Adam Nicolson. Farrar, Straus and Giroux, $35 (448p) ISBN 978-0-374-90849-2

In this elegant and vigorous paean to the Romantic period, Granta contributing editor Nicolson (Sea Room) profiles two of its greatest poets: William Wordsworth and Samuel Taylor Coleridge. He focuses on their stay, between June 1797 and September 1798, in a cottage in southern England’s Somerset county, a time that produced some of their best-known work: Coleridge’s The Rime of the Ancient Mariner and “Kubla Khan,” and Wordsworth’s Lyrical Ballads, among them. Nicolson retraces their long walks through the countryside and intense exchanges about art and ideas, while also providing useful historical context, reminding readers this was a time of “brutal inequality” at home and of war and revolution abroad.
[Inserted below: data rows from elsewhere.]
Crystal record: Ba2UMnS2O4 (I4/mmm)

Ba2UMnS2O4 was derived from Ba2UMnO6 (Fm-3m) by replacing 33.3% of the O by S in an ordered pattern.

Method
We optimised the atoms and lattice with plane-wave PBEsol in our DFT code, keeping the symmetry. We then ran the hybrid HSE06 (VASP) on the result.

Computing times, on virtual CPUs of a shared AMD EPYC server
Method | k-points | One run
PBEsol (our DFT code) | 5×5×5 | 37 s on 1 CPU
r2SCAN (VASP) | 5×5×5 | not given
r2SCANh (VASP) | 3×3×3 | not given
HSE06 (VASP) | 3×3×3 | not given
One run is the wall time to compute the 10-atom cell from scratch, at fixed geometry with those k-points, plus any analysis of its bands, orbitals and charges, which differs between methods. Semilocal runs correct the energies, forces and stresses of r2SCANh (VASP) and HSE06 (VASP) for a coarse k-mesh, and a single run's time leaves them out.

A machine-learned potential finds that this structure, once disturbed, distorts and gains at least 36 meV per atom. The formation energy's elemental references include antiferromagnetic fcc Mn and the S8 molecule. In compounds of U, Np and Pu the orbital moment opposes the spin and is usually the larger, so a spin moment doesn't compare with a measured moment. Spin-orbit coupling is strong in a 5f shell, and a method leaves it out unless its name or settings say otherwise. Spin-orbit coupling splits 5f bands by about 1 eV, so the gaps, masses and densities of states of a method without it are rough. PBEsol: Without a Hubbard U, the 5f levels lie too near the Fermi level, and PBEsol's volumes for magnetic 5f compounds are typically 4 to 5% below the measured ones. HSE06: A partly filled 5f shell can settle in one of several states, which need not be the lowest, nor the same in every cell. The HSE06 k-mesh is coarse, which can put its gap about 0.1 eV off. Bulk Ba2UMnS2O4 was computed with parallel spins. At its relaxed geometry under PBEsol, the lower of two antiparallel starts ends within 15 meV per magnetic atom, so the true order is left open.

Structure
Tetragonal, I4/mmm (No. 139), with a = 6.062 Å, c = 10.095 Å
O 8h (0.234, 0.234, 0)
S 4e (0, 0, 0.2654)
Mn 2b (0, 0, 1/2)
Ba 4d (0, 1/2, 1/4)
U 2a (0, 0, 0)

Stability
At 0 K, PBEsol finds it unstable, with imaginary vibration at the zone centre (down to 89i cm⁻¹).

Properties
Band gap (eV): PBEsol gives 0.52, HSE06 gives 2.52
Formation energy (eV/atom): PBEsol gives −2.325
Spin moment per atom (μB): PBEsol gives 0.50, HSE06 gives 0.50
Volume per atom (Å³): PBEsol gives 18.55

In PBEsol the conduction edge is mainly U f.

He is especially articulate on the two poets’ divergent creative paths, as a self-doubting Coleridge turned outward for inspiration, while Wordsworth searched inside himself and started on the path to his masterpiece The Prelude. Admirably, Nicolson also pays tribute to Wordsworth’s sister, Dorothy, who lived with them and kept a journal of the period, which provides a prose counterpoint to her brother’s poetry. Nicolson leaves poetry fans with a vivid portrait of famous literary figures as “living people, young, troubled, ambitious” and trying to make sense of a confusing world. B&w illus. (Jan.)